If continuous images of $X$ are closed in every $Y$, is $X$ a compact space?

Question

Suppose $X$ is a topological space. We have the following criterion for compactness:

Theorem. $X$ is compact if and only if for every space $Y$, the second projection $\pi_2: X\times Y \to Y$ is a closed map.

This property is known as being universally closed, and also plays an important role in algebraic geometry (in the definition of a proper morphism). The proof of the result above can be found on this MSE thread.

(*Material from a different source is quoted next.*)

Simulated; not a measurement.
{"formula": "RbLi2Br3", "space_group": "Immm", "property": "relaxed structure and formation energy", "method": {"name": "r²SCAN+rVV10", "program": "dft"}, "notes": ["A learned potential took the relaxation's first steps, and DFT finished it. No distortion of lower symmetry was looked for, except any that an order of spins or orbitals brings, so the crystal may be unstable against one.", "The hull is built from a list of measured and predicted phases of these elements, in the same method. Most of those were relaxed by a learned potential and then loosely by DFT, which in a few left the potential's cell as it was.", "A label such as Br1 counts that element's sites, in the structure's order.", "The formation energy is relative to bcc Rb, bcc Li and solid Br₂.", "Our list of phases has no other structure of this formula, so none was compared.", "The gap of a halide in r²SCAN+rVV10 is typically 25 to 35% too narrow, by our tests."], "values": {"formation_energy_eV_per_atom": -1.816, "energy_above_hull_meV_per_atom": 6, "cohesive_energy_eV_per_atom": 3.24, "band_gap_eV": 4.95, "gap_is_direct": true, "least_direct_gap_eV": 4.95, "density_g_per_cm3": 3.49, "volume_Å3_per_atom": 26.88, "magnetic_order": "none", "dimensions_of_bonding": 3, "is_polar": false, "nearest_neighbours_Å": {"Li–Br": 2.54, "Rb–Br": 3.5}, "neighbours": {"Rb": "8 Br (4 at 3.50 and 4 at 3.53 Å) [RbBr₈ cube]", "Li": "5 Br (1 at 2.54, 2 at 2.57 and 2 at 2.79 Å) [LiBr₅ trigonal bipyramid]", "Br1": "2 Li at 2.54 Å (180° apart) and 4 Rb at 3.53 Å", "Br2": "4 Li (2 at 2.57 and 2 at 2.79 Å) and 2 Rb at 3.50 Å"}, "shortest_distances_of_other_pairs_Å": {"Li–Li": 3.87}, "lowest_mixture_of_other_formulas": [{"formula": "LiBr", "space_group": "Fm-3m", "share_of_atoms": 0.5, "formation_energy_eV_per_atom": -1.736, "structure_is_from": "the Materials Project"}, {"formula": "Rb2LiBr3", "space_group": "Pnma", "share_of_atoms": 0.5, "formation_energy_eV_per_atom": -1.908, "structure_is_from": "Alexandria"}], "energy_above_that_mixture_meV_per_atom": 6}, "structure": {"cell": {"a": 4.346, "b": 5.566, "c": 13.336}, "sites": [["Rb", "2a", 0, 0, 0], ["Li", "4i", 0, 0, 0.3092], ["Br", "2c", 0.5, 0.5, 0], ["Br", "4j", 0.5, 0, 0.2057]], "relaxed_in": "r²SCAN+rVV10", "before_relaxation": {"source": "a calculated one, made by putting other elements into a structure from the Materials Project or the Crystallography Open Database and relaxing it with the learned potential PET-OMat", "space_group": "Immm", "cell": {"a": 4.479, "b": 5.584, "c": 13.654}, "sites": [["Rb", "2a", 0, 0, 0], ["Li", "4i", 0, 0, 0.3091], ["Br", "2c", 0.5, 0.5, 0], ["Br", "4j", 0.5, 0, 0.2082]]}}, "notes_on_the_results": {"notes": ["Through its 5 Br, Li shares edges with 4 Li, and corners with 5 Li (Li–Br–Li 115 to 180°). That count leaves out Rb.", "The relaxed crystal is itself among the listed phases, one built by analogy.", "No moments survive from a start with parallel spins.", "The band gap is direct, at Γ."], "on_the_method": {"known_error": "On compounds with a large volume per atom in our tests, it missed measured formation enthalpies by 0.06 eV per atom and volumes by 1.7% on average. Its competing phases and elements may have used any of our builds. Put on one zero, their energies agreed within 0.13 meV per atom in nine of ten, but about one magnetic run in fifty ended in another state."}}, "run_times": {"relaxation_and_ground_state": ["r²SCAN+rVV10 single point, 2 runs (6 atoms): 10 s (64 k-points, spin-polarised) and 10 s (240 k-points) on 4 vCPUs (Intel Xeon).", "r²SCAN+rVV10 relaxation (6 atoms, 64 k-points, 5 steps): 17 s on 4 vCPUs (Intel Xeon).", "r²SCAN+rVV10 single point with band energies, 2 runs (6 atoms, 64 k-points): 6 s (bands at 4 k-points) and 10 s (bands at 78 k-points) on 4 vCPUs (Intel Xeon).", "Together these used 3.5 vCPU-minutes."]}}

My question is whether we can strengthen this result by only asking that the graphs of continuous functions have closed image in $Y$. From now on, we will consider only Hausdorff topological spaces.

Question. Is it true that a Hausdorff space $X$ is compact if and only if for every continuous map $f: X\to Y$ with $Y$ Hausdorff has a closed image $f(X)$ in $Y$.

More context for the question: let $X$ and $Y$ be any two Hausdorff spaces. For any continuous function $f: X\to Y$ we can consider its graph $\Gamma(f) = \{(x, y)\in X\times Y: y=f(x)\}$. Note that $\Gamma(f)\subset X\times Y$ is a closed subset of $Y$ (see this MSE thread for proof). If $X$ were compact, then we know that the image of $\Gamma(f)$ under the second projection map $X\times Y\to Y$ would be closed. Note that the image of $\Gamma(f)$ is precisely the image $f(X)=\{f(x)\in Y: x\in X\}$, and so $f(X)$ would be closed in $Y$. This shows that the forward implication is true (one can show this implication in a more direct away). It makes sense to ask whether the converse also holds.

Answer 1

A Hausdorff space $X$ is H-closed if, for every Hausdorff space $Y$ and a topological embedding $f:X\to Y$, the image $f(X)$ is closed.

Lemma. A Hausdorff space $X$ is H-closed if and only if for every Hausdorff space $Y$ and a continuous map $f:X\to Y$, the image $f(X)$ is closed.

Lemma. The topological space $[0,1]$, with the smallest topology containing the both the standard one and the set $\Bbb{Q}\cap [0,1]$, is H-closed.

The latter space is not compact, since it contains $[0,1]\setminus\Bbb{Q}$ (with the standard topology) as a closed subset, while $[0,1]\setminus\Bbb{Q}$ is not compact (with the standard topology).